Probably.  Or at least a hint to start with.  Sort of like the one I
wrote.  :-P

>> The bootloader doesn't mount the root FS; if the root FS is on some
>>  setup that the kernel can't autoconfig (like LVM or dm-crypt),
>> then you need an initramfs either way.  :-)
> 
> I'm not sure about what the kernel can do, but as far as LFS/BLFS go,
> we don't even have the LVM commands (e.g. pvcreate, etc.) in either
> book.

True; we don't support this at all today.  (My hint, mumble.  :-P )

> I haven't tried it, but I'd think that if the right drivers were
> installed, then the kernel could mount it.
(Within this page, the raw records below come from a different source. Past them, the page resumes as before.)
DFT results

Nb3MnSi2Sn2 (P-6m2) by r2SCAN => formation energy -0.2 eV/atom
BaS6 (C2/c, no. 15) by SOGGA => formation energy -0.6 eV/atom
moganite (silicon dioxide) (C2/c, no. 15), under uniaxial strain of -3% in the [100] direction by MGGAC => theoretical band gap 7.2 eV; vs expt.: unstrained SiO2 (quartz, P3121): band gap 9.0 eV (approximate)
IrF4 (iridium tetrafluoride) (Fdd2, no. 43), P = 5 GPa by HSE12s => theoretical band gap 2.2 eV
HfAgCuAl (F-43m, no. 216) by SCAN => formation energy -0.3 eV/atom
Y3Cu2Au (P4/mmm, no. 123) by PET-OMat-S (machine-learned potential) => shear modulus (Hill average) 30.45 GPa, Young's modulus (Hill average) 80.20 GPa, elastic constant C11 105.5 GPa, elastic constant C12 54.72 GPa, elastic constant C13 57.14 GPa, elastic constant C33 108.7 GPa
LiTiIrSi (F-43m) by TPSS => volume 13 Å³/atom
Ni4Au2Ag3 (C2/m, no. 12) by HSE06 => theoretical band gap 0.0 eV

I have tried it.  The kernel *can* set up LVM logical volumes, but will
*not* do so on its own.  It needs the LVM userspace tool to run, and to
tell it to do so.

Same with some kinds of RAID -- it can assemble a RAID array, but won't
(always) do it on its own.  (It can autoassemble some types of md-raid,
I think, but I'm not sure how well-maintained that is.  It won't do
anything with dm-raid, since that's only a device-mapper map; the kernel
can't know about all possible maps that people might want, and when to
apply each.  Or at least that's their argument.)
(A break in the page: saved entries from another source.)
[MACE-MPA-0 (machine-learned potential)] NaHg2GaTe4 (I-42m, no. 121) (remark: without LO-TO splitting): top optical phonon = 181 cm-1
[DFT-LDA] Na2CuAs (Cmcm, no. 63) (remark: without LO-TO splitting): top optical phonon = 314 cm-1
[SG4] MgLa3O (Pm-3m, no. 221) (remark: without LO-TO splitting): top optical phonon = 342 cm-1
[PET-OMAD-S (machine-learned potential)] BaAu2Ga2 (I4/mmm) (remark: without LO-TO splitting): top optical phonon = 163 cm-1
[DFT (PBEsol)] NbRuNiAl (I-4m2, no. 119) (remark: without LO-TO splitting): top optical phonon = 340 cm-1
[DFT (PBEsol)] CsYCdSe3 (Cmcm, no. 63) (remark: without LO-TO splitting): top optical phonon = 214 cm-1
[DFT (PBEsol)] PtNi3O6 (R3, no. 146), (0001)-plane biaxial strain: +3% (remark: without LO-TO splitting): top optical phonon = 580 cm-1
[DFT (PBEsol)] Li2TlGaTe4 (I-4, no. 82), ε = +2% along [001], all other strain components zero (remark: without LO-TO splitting): top optical phonon = 331 cm-1
[r2SCAN meta-GGA] In3GaAl2N6 (P3m1, no. 156), (0001)-plane biaxial strain: -2.4% (remark: without LO-TO splitting): top optical phonon = 828 cm-1
[SOGGA] InAlPSb (R3m, no. 160), [1-100] axis strained uniaxially by +2.4% (remark: doubtful: differences from other cells or methods may come from unequal k-meshes, smearings or other settings; without LO-TO splitting): top optical phonon = 422 cm-1
[r2SCAN meta-GGA] BaCuAlSi2 (I-4m2), +0.8% uniaxial strain along [001] (remark: without LO-TO splitting): top optical phonon = 342 cm-1
[vdW-DF-cx] LiZrPdAl (F-43m, no. 216) (remark: without LO-TO splitting): top optical phonon = 420 cm-1
[MACE-MPA-0 (machine-learned potential)] Y2ZnNiB2N2 (P-4m2) (remark: without LO-TO splitting): top optical phonon = 996 cm-1
[r2SCAN meta-GGA] calcium peroxide (CaO2) (Immm, no. 71), at 5 GPa (remark: without LO-TO splitting): top optical phonon = 924 cm-1
[DFT (PBEsol)] InZn2 (R-3m, no. 166) (remark: without LO-TO splitting): top optical phonon = 186 cm-1
[DFT (PBEsol)] YHfAg4 (Cmmm, no. 65) (remark: without LO-TO splitting): top optical phonon = 184 cm-1
[MACE-MPA-0 (machine-learned potential)] La2IrGaSb (P4/mmm) (remark: without LO-TO splitting): top optical phonon = 303 cm-1
[r2SCAN+D3(BJ)] germanium disulfide (GeS2) (P42/nmc, no. 137) (remark: without LO-TO splitting): top optical phonon = 464 cm-1
[r2SCAN meta-GGA] Ni2Al (Fd-3m, no. 227) (remark: without LO-TO splitting): top optical phonon = 436 cm-1
[DFT (PBEsol)] K2AgIrCl6 (P-3m1, no. 164) (remark: without LO-TO splitting): top optical phonon = 323 cm-1
[r2SCAN meta-GGA] CoAuIn (Imma, no. 74) (remark: without LO-TO splitting): top optical phonon = 261 cm-1
[HSE06 hybrid DFT] W3Fe (Cmmm, no. 65) (remark: without LO-TO splitting): top optical phonon = 263 cm-1
[PET-MAD-S 1.6 (machine-learned potential)] In4GaP5 (I-4) (remark: without LO-TO splitting): top optical phonon = 346 cm-1
[PET-OMAD-S (machine-learned potential)] Ta6PtAg (Pm-3, no. 200) (remark: without LO-TO splitting): top optical phonon = 240 cm-1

The impression that I get from various upstream discussions that I've
seen over the past few years is that they expect everything to use an
initramfs; they currently sort of tolerate the fact that the kernel will
mount a "raw" partition on its own, and will handle a couple of other
cases on its own.  But they won't add that feature for *any* other setup.

Again, this is all related to mounting the rootfs.  GRUB2 does simplify
a lot of setups that still require an initramfs, so that they don't need
a separate (non-LVM, sometimes even non-RAID) /boot partition.